Why Penn State sex-probe

is overdue 

Posted November 10th, 2011 @ 10:54 pm by Jeff Munroe
Penn State's Beaver Stadium
“Do you think that the unfolding horrors at Penn State make parents more or less willing to send their kids away to camp for a week?”
The question came from a leader in the field of Christian youth camping. In case you were not aware of it, youth camping is a struggling field. Almost everyone’s numbers are dropping. The poor economy certainly has taken its toll, but there is something else going on, too. Our culture has changed. Parents are reluctant to let their kids out of their sight or, at least, out of text-message range. The traditional camp selling point of isolation sounds increasingly discordant and dangerous in our world.

——————

▶ [TASK]:
Check these statements against the blog post on Penn State and youth camping. For each, answer yes if it agrees with the post or no if it does not, and quote the words that decide it.
1. The opening question was asked by a leader in Christian youth camping.
2. Attendance is rising at nearly all youth camps.
3. Parents hesitate to let their children out of their sight.

▶ [DATASET SECTION]:
——————

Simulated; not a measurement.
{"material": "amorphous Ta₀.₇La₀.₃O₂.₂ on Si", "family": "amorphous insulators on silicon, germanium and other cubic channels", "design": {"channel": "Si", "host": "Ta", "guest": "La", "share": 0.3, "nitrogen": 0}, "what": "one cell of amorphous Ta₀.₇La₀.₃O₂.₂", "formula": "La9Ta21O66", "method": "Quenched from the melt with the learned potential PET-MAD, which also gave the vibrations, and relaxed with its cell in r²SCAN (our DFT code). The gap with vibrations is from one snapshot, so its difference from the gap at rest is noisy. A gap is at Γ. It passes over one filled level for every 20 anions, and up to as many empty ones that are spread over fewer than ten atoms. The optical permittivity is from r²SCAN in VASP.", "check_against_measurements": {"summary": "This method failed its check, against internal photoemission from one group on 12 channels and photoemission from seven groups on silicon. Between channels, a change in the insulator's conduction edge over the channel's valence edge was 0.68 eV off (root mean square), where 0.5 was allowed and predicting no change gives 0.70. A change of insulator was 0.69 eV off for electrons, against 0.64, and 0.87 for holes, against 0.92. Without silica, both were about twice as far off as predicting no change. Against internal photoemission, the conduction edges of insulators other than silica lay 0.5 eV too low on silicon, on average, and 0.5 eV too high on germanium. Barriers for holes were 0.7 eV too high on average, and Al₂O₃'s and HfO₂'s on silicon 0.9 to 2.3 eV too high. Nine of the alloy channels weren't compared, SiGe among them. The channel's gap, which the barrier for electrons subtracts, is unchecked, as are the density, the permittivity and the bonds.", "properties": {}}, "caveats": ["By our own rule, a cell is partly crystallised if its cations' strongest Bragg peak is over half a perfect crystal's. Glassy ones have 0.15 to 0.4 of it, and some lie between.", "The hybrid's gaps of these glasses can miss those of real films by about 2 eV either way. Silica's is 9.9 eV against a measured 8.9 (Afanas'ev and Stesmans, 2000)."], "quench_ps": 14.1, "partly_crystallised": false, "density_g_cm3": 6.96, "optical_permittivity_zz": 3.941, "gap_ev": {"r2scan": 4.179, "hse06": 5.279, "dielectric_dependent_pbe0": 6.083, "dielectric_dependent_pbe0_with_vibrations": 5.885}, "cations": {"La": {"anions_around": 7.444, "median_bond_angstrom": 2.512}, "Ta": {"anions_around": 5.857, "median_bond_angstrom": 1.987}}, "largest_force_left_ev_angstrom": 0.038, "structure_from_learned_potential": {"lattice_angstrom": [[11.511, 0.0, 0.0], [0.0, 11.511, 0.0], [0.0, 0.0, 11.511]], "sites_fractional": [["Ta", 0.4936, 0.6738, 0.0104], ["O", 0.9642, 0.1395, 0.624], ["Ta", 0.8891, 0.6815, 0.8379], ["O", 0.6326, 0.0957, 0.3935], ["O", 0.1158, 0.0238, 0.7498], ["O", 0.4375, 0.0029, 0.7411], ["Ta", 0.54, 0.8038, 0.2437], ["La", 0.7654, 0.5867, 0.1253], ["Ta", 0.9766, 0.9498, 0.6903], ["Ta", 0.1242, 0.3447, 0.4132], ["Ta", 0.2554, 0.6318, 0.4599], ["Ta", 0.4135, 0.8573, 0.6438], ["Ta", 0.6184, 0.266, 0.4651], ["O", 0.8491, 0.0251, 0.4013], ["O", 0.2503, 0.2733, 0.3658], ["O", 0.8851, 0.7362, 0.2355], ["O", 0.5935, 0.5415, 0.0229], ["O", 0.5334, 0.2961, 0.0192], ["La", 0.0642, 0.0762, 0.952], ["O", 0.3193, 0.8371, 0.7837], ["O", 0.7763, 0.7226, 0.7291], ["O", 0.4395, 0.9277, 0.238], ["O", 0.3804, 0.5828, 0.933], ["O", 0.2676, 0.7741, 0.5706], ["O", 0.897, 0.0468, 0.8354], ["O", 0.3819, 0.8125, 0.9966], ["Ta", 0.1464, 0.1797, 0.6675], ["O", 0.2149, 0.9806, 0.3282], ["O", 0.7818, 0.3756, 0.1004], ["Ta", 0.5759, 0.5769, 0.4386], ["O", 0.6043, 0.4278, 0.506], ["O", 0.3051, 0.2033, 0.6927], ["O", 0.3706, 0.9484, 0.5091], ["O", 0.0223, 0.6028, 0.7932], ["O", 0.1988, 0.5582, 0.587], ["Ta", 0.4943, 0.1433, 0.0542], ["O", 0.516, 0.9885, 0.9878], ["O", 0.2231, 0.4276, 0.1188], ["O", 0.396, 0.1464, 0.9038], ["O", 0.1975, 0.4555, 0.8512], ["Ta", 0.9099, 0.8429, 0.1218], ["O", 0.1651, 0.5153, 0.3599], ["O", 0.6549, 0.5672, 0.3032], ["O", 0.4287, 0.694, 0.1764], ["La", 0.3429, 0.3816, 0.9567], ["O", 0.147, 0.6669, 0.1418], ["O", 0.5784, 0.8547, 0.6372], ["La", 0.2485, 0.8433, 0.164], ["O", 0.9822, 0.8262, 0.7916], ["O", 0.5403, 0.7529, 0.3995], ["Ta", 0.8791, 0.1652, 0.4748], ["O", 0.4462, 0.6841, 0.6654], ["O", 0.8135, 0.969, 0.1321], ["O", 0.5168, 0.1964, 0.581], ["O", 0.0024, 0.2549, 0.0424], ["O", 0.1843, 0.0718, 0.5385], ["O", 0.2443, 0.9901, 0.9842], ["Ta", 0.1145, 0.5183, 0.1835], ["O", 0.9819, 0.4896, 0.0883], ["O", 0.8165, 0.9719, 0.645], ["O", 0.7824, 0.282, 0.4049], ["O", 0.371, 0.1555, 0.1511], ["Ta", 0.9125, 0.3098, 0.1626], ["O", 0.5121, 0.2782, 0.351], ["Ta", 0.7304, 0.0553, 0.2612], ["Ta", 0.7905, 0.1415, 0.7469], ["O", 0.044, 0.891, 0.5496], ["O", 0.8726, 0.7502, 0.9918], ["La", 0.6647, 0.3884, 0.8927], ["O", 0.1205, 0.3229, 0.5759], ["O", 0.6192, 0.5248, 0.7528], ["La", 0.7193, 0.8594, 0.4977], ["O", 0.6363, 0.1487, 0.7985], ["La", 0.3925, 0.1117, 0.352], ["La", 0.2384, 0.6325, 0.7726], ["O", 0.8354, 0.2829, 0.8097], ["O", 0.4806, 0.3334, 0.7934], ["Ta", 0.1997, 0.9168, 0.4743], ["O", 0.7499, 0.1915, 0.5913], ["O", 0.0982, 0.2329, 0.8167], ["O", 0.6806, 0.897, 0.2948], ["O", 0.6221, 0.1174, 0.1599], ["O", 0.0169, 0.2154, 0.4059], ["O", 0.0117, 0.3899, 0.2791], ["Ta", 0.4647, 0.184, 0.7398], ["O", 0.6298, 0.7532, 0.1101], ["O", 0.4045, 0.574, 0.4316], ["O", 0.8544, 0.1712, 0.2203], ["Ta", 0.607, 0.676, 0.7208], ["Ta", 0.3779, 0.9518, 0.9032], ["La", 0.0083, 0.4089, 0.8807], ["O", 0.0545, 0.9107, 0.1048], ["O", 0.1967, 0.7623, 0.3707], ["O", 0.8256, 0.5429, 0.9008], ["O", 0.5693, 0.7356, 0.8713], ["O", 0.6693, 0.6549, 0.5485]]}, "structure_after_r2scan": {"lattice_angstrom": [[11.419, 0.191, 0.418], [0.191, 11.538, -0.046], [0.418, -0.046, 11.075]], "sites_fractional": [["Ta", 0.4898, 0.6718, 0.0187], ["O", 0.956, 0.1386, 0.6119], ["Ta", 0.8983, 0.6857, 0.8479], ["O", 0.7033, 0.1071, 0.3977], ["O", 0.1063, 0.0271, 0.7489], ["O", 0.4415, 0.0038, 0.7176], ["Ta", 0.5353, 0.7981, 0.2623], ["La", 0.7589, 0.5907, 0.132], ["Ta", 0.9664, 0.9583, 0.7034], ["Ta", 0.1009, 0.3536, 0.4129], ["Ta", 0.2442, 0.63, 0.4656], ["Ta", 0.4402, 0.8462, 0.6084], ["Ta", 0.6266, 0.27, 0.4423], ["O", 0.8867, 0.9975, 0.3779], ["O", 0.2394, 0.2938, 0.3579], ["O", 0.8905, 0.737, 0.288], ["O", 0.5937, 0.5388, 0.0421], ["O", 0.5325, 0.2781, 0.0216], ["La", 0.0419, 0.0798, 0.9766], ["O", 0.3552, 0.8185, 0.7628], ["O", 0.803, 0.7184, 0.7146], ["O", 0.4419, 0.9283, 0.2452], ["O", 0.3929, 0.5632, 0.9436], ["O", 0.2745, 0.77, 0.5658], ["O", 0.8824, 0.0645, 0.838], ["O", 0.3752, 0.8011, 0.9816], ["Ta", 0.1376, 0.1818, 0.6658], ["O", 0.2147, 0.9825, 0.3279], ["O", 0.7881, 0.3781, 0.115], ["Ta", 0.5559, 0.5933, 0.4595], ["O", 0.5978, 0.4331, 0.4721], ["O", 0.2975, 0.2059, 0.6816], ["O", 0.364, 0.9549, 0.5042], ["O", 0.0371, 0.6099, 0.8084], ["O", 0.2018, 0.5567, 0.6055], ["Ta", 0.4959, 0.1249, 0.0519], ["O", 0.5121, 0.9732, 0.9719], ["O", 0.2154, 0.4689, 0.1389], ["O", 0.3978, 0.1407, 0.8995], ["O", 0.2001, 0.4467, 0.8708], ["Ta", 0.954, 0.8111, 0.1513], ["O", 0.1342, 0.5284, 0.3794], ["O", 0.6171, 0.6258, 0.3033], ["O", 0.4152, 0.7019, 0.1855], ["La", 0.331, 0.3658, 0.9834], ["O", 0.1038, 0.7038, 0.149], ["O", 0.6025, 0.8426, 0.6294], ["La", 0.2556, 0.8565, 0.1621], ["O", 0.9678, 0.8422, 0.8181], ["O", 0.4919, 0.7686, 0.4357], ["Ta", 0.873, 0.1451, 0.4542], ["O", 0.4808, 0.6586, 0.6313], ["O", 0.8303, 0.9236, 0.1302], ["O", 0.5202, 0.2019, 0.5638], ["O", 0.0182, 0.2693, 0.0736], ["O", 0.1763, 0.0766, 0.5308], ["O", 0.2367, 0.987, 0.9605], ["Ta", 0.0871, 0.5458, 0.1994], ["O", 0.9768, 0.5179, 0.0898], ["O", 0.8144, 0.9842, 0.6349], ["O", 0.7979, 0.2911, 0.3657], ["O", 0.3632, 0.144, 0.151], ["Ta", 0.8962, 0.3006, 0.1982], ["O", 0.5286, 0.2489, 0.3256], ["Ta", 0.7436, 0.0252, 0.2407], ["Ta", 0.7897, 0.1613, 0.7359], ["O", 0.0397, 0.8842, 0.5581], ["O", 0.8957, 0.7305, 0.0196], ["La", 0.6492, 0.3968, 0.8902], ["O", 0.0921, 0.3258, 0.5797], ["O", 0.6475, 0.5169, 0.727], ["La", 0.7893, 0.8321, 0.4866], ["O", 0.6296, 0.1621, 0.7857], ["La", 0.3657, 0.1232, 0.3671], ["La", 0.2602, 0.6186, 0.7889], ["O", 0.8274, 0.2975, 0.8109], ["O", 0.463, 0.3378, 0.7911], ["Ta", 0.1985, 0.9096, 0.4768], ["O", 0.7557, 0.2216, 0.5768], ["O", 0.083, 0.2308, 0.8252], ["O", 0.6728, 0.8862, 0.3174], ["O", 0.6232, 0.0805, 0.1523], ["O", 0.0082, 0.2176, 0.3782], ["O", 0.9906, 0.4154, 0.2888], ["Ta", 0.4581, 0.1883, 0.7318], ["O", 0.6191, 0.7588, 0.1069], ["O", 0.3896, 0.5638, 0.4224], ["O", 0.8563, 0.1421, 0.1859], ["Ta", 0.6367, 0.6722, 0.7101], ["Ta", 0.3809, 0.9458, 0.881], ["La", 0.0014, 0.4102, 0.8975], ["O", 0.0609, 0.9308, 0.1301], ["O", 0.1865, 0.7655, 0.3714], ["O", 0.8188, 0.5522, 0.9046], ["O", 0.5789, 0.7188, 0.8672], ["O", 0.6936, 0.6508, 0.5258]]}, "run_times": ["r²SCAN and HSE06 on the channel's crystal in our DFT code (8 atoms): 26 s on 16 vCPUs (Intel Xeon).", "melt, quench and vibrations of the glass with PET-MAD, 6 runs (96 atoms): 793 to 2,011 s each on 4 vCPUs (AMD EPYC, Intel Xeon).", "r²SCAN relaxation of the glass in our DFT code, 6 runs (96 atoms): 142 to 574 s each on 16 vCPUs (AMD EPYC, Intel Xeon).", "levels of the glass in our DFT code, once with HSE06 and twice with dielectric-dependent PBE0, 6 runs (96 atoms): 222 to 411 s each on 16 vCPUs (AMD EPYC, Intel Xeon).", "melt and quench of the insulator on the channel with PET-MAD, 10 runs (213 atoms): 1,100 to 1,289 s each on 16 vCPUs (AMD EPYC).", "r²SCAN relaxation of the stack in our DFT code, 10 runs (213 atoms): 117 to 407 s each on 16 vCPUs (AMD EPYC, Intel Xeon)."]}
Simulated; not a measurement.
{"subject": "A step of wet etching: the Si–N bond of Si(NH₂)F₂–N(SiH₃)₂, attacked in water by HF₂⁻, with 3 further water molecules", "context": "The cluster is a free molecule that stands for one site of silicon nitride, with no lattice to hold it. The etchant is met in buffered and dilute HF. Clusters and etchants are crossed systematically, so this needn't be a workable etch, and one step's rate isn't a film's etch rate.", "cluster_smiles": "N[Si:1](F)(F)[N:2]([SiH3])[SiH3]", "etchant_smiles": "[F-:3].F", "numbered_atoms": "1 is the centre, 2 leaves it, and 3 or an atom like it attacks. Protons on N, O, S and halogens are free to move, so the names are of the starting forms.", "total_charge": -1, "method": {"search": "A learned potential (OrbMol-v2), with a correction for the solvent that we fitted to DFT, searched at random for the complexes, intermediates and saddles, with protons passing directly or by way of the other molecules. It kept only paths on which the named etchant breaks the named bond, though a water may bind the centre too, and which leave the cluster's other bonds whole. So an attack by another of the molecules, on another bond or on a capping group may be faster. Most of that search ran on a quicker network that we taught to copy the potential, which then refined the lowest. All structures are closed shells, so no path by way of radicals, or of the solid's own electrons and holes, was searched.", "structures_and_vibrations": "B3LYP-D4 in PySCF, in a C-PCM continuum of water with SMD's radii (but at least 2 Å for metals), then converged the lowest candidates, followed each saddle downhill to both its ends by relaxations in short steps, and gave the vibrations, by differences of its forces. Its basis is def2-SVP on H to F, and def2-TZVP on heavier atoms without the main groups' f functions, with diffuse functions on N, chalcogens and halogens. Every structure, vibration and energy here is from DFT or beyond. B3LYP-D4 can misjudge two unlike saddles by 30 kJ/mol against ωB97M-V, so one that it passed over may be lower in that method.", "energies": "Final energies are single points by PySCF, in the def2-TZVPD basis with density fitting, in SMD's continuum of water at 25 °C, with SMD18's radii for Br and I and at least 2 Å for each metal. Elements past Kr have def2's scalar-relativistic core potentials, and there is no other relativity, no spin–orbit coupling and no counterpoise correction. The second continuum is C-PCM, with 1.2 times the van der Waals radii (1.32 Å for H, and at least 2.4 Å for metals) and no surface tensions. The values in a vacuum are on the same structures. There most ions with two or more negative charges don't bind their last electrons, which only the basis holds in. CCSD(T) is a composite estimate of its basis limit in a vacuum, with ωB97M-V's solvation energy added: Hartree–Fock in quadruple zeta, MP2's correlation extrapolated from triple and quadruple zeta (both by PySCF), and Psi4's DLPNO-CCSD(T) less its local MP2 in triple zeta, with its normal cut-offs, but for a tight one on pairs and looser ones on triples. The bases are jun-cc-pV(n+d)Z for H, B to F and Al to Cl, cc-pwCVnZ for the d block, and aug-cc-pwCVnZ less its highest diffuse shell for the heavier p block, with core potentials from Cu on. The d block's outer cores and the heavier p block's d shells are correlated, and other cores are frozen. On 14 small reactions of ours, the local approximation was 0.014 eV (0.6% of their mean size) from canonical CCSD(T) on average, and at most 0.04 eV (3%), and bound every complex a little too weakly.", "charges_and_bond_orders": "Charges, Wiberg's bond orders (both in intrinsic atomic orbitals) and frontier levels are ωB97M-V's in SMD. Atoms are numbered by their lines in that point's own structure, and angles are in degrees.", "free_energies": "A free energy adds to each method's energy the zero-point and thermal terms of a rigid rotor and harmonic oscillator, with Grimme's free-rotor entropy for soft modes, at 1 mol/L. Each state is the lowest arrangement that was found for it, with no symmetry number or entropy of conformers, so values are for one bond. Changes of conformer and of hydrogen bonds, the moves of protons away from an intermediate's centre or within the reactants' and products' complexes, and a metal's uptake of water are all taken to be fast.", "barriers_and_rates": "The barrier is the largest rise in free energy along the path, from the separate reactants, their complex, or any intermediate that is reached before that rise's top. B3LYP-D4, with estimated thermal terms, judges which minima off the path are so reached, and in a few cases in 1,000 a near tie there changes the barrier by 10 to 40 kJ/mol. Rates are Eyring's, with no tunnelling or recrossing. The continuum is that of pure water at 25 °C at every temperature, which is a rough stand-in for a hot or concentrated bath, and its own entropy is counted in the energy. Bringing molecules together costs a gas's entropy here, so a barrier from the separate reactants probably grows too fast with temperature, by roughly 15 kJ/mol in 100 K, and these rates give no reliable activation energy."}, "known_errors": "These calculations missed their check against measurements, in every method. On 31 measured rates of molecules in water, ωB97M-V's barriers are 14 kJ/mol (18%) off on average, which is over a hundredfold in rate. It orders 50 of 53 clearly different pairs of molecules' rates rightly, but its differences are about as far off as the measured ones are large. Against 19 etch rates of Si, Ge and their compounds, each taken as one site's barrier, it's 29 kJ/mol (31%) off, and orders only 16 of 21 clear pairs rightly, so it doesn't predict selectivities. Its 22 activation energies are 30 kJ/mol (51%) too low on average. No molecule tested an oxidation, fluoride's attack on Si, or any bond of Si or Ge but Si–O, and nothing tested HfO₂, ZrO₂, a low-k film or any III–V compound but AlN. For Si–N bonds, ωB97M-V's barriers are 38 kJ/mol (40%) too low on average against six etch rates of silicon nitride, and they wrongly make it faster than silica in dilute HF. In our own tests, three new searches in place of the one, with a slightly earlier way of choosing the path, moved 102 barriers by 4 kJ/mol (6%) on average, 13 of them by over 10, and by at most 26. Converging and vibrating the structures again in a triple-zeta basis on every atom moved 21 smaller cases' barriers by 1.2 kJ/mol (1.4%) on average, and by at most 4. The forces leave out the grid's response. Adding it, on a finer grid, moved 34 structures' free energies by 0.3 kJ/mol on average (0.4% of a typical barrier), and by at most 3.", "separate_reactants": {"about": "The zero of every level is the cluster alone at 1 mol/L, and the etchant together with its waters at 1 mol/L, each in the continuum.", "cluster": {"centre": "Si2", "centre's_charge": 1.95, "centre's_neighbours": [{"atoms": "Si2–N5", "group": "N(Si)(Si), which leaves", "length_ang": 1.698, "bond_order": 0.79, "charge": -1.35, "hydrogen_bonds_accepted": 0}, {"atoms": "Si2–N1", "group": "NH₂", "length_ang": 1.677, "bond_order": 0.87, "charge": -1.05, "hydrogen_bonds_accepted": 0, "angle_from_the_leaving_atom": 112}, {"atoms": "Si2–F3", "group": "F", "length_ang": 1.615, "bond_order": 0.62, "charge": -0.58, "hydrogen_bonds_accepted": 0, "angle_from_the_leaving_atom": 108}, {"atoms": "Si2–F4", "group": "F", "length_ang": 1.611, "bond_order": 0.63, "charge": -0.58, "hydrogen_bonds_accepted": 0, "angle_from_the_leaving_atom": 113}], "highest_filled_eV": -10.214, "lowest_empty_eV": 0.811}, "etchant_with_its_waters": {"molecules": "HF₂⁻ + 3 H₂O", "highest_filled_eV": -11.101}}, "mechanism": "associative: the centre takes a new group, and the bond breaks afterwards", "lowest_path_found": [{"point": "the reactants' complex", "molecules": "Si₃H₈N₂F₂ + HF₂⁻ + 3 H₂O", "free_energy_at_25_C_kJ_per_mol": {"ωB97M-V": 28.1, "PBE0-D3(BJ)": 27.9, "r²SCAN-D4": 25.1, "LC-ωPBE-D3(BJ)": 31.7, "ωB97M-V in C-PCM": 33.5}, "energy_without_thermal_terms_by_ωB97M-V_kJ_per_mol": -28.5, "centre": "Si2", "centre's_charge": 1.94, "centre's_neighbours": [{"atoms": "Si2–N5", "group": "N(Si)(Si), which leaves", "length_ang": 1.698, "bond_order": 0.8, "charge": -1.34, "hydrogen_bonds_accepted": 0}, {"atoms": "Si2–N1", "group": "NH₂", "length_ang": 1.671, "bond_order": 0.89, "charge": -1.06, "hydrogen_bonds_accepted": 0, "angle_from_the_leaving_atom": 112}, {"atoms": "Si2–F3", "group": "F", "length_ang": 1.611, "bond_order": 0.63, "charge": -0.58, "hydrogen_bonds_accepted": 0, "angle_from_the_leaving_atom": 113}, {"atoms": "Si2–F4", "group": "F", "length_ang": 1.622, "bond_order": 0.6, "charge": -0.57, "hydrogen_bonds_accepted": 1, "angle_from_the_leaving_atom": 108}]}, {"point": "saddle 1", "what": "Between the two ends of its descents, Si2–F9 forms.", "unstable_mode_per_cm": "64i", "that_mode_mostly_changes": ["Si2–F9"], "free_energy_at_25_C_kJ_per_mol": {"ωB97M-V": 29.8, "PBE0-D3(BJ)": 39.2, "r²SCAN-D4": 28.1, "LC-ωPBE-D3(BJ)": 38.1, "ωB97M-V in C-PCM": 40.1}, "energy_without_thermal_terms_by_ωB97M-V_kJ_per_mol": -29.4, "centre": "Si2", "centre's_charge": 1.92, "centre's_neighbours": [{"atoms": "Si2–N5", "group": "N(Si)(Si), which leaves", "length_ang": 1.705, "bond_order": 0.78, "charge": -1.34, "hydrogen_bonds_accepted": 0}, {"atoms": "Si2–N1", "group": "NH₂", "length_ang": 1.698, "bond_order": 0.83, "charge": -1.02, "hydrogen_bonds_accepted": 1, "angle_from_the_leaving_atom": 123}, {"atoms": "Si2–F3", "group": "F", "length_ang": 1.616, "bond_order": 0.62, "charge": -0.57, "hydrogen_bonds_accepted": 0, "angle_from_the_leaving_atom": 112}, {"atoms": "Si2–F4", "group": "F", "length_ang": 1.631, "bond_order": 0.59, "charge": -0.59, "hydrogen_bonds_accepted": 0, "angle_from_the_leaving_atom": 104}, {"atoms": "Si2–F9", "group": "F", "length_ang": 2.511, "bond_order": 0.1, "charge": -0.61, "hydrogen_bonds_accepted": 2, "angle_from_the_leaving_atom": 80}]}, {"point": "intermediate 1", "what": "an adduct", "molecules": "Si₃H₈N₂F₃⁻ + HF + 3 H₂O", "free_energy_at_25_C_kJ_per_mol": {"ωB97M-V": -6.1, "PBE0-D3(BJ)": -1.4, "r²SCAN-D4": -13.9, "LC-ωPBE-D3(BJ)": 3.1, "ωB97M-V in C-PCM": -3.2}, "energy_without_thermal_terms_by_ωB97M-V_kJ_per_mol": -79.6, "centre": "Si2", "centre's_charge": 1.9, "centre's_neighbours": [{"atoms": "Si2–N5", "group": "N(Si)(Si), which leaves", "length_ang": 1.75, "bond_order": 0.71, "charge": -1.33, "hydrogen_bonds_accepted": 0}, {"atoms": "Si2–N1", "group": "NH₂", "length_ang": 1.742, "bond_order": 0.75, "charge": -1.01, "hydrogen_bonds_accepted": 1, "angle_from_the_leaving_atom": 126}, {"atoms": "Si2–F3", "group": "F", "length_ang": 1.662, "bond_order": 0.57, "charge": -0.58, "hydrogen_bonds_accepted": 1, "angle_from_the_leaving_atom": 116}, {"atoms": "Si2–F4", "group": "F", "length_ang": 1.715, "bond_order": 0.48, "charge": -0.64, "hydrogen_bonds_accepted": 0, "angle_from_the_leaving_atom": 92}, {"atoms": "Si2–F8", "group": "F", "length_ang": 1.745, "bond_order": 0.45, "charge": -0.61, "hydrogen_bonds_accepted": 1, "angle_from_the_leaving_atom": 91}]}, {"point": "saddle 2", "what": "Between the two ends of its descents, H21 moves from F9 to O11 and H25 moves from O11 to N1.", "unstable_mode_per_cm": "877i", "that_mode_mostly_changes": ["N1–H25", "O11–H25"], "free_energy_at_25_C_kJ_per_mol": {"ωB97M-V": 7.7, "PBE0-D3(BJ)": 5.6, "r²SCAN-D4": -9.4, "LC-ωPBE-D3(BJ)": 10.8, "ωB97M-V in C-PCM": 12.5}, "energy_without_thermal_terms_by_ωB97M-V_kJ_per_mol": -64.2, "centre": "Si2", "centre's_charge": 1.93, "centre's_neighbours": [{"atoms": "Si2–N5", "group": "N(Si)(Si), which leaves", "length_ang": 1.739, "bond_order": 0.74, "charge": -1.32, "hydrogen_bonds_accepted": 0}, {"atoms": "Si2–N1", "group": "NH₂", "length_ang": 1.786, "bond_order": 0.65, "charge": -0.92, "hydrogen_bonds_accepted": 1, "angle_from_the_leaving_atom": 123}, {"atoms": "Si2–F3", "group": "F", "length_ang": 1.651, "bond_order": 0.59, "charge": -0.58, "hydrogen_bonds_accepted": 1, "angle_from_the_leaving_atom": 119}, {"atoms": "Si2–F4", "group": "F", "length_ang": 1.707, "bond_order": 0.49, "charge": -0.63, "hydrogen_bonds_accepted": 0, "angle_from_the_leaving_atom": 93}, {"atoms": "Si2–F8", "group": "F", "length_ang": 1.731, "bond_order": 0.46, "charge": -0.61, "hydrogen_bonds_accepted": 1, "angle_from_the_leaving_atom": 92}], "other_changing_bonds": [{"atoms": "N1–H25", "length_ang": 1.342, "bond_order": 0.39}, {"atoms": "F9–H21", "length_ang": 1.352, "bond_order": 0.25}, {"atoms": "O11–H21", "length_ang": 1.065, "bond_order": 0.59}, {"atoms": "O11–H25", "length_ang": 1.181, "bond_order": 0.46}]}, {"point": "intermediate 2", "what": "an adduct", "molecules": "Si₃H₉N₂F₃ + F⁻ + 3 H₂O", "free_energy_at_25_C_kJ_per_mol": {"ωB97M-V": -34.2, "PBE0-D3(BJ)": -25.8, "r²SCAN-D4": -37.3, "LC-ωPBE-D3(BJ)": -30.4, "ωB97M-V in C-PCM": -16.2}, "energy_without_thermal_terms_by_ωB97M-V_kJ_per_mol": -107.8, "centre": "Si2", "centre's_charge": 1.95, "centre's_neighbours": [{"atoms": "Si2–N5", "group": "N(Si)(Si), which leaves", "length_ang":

——————

▶ [ANSWER SECTION]:
1. Yes: "The question came from a leader in the field of Christian youth camping."
2. No: "Almost everyone’s numbers are dropping."
3. Yes: "Parents are reluctant to let their kids out of their sight"